** Exercise **
For each statement, answer yes or no according to whether it agrees with the passage below on Portia and Brutus, and quote the deciding words exactly: (a) Portia uses logical appeal at a calm point in the argument; (b) Portia stabs her thigh; (c) Portia's use of emotional and logical appeal to convince Brutus takes place in Act III of Julius Caesar.

** Source passage **
────
The fundamentals of marriage have been seen throughout history with the golden “rule” always being trust, in some cases trust must be earned by persuasion. In a story that completely negates the meaning of trust such as Julius Caesar, it is still has a constant presence. The idea of trust is shown in a momentous scene with the character Portia attempting to persuade Brutus that he can entrust her, this point in the book can relate to a logos or pathos emotion. In Act II of Julius Caesar, Portia uses emotional and logical appeal to convince Brutus that she is not only worthy, but as his wife, obligated to be informed of what is troubling him.
Portia uses logical appeal at a heated point in the argument, to try and convince Brutus she has proven herself a wife in position to hear his problems. She uses facts that prove her stature as a woman as when she says, “I grant I am a women, but withal / A women well reputed, Cato’s daughter” (Shakespeare.II.I.317-318). In this line Portia herself can see that she is respectable, and states she has made “strong proof of (her) constancy.” This is a point where she is not trying be passionate to Brutus, but to state legitament facts. Portia uses logical appeal in an attempted to make her husband confess to her.
Portia not only proves that she is a women of good stature but also that they are married, and she is entitled to his trust. She introduces this point with the lines, “I grant I am a women, but withal / A women that Lord Brutus took to wife” (II.I.315-316). Portia acknowledges she is being taken for granted and seen as “no stronger than my sex.” These few lines set up a dramatic moment in which Portia stabs her thigh, which in turn set Brutus off. Portia has throughout the brief moment in the confrontation tried to prove her reliable stature and also his agreement within marriage to let her into his personal challenges.
────
** Dataset extract **
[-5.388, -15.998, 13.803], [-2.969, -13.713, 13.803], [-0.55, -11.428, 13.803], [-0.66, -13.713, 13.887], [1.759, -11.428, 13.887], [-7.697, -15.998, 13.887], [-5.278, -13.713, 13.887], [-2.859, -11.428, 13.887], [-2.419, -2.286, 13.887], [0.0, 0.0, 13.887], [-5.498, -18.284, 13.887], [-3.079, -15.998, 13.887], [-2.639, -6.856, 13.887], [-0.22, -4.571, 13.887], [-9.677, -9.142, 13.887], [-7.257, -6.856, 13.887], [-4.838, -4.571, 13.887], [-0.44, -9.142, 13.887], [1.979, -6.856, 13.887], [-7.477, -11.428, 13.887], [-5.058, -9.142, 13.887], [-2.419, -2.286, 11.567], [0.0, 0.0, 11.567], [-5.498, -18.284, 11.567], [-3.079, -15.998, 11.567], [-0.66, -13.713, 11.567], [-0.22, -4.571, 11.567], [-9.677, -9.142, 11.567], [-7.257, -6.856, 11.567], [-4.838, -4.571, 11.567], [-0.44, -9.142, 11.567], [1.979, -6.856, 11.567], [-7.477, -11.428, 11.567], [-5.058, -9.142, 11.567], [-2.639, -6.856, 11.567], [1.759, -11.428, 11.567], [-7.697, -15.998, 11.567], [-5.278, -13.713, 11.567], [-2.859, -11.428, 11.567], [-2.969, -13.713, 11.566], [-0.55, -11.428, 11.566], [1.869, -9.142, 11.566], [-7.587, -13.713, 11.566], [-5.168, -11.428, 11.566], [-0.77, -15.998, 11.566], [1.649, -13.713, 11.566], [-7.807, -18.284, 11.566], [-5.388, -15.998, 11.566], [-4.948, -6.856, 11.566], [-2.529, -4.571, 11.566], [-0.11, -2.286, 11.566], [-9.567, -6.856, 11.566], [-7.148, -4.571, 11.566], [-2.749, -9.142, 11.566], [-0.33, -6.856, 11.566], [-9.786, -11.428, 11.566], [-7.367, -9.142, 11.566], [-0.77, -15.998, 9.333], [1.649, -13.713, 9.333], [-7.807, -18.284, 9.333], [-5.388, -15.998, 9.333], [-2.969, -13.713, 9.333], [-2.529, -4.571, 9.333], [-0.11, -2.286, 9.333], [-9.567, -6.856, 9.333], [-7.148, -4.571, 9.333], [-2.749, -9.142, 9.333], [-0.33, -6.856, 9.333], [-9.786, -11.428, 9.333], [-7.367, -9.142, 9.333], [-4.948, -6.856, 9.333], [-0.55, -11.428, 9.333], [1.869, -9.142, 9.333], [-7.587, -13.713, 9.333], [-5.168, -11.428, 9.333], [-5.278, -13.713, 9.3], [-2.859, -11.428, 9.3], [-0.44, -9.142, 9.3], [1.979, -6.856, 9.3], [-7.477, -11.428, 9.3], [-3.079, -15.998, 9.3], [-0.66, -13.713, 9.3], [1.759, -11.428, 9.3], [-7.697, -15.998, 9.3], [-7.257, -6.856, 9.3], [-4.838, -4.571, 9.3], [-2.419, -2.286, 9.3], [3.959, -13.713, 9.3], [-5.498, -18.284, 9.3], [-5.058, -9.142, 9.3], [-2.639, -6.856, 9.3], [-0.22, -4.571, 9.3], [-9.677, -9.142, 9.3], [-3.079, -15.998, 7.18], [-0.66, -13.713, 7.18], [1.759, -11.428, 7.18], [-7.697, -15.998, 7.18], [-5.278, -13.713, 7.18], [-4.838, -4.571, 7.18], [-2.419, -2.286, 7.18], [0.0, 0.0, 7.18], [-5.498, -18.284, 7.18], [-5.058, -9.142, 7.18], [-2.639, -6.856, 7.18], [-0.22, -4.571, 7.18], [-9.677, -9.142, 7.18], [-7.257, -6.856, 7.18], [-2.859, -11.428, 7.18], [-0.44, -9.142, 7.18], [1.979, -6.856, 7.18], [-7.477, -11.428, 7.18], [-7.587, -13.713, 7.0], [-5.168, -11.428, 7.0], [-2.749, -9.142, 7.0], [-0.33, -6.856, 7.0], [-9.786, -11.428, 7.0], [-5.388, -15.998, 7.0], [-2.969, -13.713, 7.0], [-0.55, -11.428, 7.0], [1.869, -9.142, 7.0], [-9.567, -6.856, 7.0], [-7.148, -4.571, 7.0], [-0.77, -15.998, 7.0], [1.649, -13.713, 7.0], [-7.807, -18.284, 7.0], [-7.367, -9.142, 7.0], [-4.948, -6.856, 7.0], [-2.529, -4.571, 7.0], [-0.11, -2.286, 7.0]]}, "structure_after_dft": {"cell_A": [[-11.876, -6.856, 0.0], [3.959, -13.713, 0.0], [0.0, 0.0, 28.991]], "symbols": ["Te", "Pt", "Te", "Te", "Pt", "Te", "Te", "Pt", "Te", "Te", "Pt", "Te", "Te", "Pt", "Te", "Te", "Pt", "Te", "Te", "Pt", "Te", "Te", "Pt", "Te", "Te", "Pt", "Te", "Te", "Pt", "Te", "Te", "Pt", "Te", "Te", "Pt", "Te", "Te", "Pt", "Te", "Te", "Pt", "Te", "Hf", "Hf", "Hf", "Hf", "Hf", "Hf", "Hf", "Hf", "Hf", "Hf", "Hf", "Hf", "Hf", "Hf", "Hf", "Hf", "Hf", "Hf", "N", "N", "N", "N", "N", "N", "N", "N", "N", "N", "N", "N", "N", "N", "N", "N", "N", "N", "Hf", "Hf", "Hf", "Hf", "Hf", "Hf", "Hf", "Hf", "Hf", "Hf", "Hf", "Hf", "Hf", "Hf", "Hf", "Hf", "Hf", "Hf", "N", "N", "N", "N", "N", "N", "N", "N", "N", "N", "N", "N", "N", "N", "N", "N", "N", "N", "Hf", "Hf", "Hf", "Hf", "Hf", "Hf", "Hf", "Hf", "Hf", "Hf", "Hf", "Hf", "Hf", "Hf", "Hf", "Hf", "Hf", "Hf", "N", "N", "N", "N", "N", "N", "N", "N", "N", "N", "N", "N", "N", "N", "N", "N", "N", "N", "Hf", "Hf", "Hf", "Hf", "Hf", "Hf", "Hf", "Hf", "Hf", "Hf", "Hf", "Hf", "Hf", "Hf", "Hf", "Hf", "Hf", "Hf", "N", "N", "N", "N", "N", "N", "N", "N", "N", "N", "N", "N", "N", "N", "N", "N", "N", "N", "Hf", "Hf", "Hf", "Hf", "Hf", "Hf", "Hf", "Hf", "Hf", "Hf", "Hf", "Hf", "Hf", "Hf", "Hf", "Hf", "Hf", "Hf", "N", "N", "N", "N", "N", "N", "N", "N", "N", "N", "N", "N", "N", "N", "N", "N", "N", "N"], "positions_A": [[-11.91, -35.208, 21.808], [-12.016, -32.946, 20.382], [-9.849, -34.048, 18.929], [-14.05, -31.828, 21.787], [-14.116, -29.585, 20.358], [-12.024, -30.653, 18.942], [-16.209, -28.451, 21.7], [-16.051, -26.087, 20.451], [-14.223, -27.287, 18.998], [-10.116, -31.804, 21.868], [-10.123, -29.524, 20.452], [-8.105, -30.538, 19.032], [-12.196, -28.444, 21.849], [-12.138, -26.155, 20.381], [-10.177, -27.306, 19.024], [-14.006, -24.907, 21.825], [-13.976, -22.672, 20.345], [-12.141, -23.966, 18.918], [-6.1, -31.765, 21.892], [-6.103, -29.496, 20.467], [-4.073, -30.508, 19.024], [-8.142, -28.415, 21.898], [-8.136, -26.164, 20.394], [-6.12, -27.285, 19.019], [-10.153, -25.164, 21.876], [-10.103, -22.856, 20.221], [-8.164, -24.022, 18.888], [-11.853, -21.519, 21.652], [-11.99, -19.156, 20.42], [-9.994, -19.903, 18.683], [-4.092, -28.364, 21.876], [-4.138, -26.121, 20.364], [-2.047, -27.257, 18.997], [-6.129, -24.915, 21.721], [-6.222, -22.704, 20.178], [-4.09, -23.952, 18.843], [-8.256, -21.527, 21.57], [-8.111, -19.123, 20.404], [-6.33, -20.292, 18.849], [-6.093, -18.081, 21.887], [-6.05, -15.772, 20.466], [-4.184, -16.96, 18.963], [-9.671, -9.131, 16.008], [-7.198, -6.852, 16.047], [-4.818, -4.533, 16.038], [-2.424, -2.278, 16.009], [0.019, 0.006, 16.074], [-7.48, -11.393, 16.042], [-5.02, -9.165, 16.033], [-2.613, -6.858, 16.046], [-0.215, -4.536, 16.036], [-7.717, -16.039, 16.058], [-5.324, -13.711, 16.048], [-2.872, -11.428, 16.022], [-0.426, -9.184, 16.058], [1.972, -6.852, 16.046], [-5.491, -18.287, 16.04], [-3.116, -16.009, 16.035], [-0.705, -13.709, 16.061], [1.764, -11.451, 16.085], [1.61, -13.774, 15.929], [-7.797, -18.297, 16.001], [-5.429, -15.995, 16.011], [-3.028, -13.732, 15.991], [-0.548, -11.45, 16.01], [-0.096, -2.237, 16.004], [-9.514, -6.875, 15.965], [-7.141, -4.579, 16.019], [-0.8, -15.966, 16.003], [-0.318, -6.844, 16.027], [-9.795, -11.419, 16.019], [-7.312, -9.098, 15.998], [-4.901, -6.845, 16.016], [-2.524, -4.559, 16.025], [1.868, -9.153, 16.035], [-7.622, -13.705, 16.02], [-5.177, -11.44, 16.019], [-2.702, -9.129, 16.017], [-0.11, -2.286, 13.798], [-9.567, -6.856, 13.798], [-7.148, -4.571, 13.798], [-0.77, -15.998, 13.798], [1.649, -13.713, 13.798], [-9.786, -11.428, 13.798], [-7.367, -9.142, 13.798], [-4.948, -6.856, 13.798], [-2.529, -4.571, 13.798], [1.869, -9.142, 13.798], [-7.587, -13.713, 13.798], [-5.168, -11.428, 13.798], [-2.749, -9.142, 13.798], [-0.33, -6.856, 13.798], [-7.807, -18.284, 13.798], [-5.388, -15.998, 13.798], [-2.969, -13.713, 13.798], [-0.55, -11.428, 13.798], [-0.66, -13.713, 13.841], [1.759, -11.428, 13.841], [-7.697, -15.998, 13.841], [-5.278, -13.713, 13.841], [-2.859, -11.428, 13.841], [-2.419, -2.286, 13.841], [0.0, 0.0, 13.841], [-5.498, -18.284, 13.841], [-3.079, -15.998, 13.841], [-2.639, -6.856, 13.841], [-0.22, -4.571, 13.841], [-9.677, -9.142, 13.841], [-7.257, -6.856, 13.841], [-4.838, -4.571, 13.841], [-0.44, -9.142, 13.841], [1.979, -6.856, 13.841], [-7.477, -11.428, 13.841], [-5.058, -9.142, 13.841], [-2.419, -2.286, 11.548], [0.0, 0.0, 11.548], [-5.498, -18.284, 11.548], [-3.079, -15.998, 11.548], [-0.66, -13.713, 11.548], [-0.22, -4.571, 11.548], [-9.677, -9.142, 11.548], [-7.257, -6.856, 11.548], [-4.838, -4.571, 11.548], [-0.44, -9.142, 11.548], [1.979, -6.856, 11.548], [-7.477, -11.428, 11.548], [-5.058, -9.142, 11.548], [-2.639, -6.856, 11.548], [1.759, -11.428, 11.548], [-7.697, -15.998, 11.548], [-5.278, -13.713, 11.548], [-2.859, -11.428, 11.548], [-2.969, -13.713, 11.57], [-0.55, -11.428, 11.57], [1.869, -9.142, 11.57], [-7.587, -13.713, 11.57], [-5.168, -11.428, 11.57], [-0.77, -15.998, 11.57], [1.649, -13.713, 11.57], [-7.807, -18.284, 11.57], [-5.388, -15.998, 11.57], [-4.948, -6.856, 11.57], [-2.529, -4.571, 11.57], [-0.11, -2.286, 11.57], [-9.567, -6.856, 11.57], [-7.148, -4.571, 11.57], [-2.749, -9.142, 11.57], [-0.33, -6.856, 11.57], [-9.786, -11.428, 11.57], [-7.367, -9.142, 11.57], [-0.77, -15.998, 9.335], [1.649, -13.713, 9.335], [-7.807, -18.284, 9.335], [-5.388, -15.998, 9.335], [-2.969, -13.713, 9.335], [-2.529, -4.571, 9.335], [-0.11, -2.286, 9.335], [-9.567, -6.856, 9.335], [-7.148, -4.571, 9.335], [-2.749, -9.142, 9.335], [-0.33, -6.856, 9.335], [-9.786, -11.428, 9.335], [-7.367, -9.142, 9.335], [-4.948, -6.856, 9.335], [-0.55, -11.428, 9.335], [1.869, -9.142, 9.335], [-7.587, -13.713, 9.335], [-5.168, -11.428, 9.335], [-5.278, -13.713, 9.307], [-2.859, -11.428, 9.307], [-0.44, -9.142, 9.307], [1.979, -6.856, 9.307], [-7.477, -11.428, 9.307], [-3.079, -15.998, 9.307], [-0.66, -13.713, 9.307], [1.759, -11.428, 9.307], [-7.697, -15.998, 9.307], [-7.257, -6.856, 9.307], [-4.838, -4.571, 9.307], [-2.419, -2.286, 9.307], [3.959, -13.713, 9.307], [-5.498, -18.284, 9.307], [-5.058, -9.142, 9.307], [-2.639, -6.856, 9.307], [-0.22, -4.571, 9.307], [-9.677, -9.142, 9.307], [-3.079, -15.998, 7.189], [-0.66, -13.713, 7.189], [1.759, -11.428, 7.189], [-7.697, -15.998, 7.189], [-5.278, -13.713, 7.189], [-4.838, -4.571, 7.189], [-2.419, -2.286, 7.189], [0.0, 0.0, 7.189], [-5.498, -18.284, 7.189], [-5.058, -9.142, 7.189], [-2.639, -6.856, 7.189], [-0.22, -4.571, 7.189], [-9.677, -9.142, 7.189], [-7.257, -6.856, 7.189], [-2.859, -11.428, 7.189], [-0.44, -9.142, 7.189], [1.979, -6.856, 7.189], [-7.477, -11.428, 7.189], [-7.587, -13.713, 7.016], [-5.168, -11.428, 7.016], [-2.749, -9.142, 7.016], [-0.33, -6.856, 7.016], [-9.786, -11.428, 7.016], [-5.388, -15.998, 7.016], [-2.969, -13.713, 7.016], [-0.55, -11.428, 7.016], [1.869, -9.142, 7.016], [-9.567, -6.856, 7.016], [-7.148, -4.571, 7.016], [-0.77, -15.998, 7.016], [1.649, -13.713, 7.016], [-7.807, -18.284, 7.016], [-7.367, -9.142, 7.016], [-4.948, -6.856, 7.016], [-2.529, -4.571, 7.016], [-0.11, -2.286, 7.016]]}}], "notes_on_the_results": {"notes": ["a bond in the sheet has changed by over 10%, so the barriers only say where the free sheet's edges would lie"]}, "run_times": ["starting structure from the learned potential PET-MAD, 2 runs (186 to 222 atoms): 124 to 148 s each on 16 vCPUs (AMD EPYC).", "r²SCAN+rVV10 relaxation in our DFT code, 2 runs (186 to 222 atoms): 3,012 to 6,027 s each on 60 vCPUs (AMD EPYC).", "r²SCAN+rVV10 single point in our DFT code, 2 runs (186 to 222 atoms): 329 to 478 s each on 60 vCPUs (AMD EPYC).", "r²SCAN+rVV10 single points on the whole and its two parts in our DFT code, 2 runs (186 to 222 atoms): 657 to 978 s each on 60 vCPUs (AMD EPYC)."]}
────
** Task result **
(a) No: "Portia uses logical appeal at a heated point in the argument"
(b) Yes: "Portia stabs her thigh"
(c) No: "In Act II of Julius Caesar, Portia uses emotional and logical appeal to convince Brutus"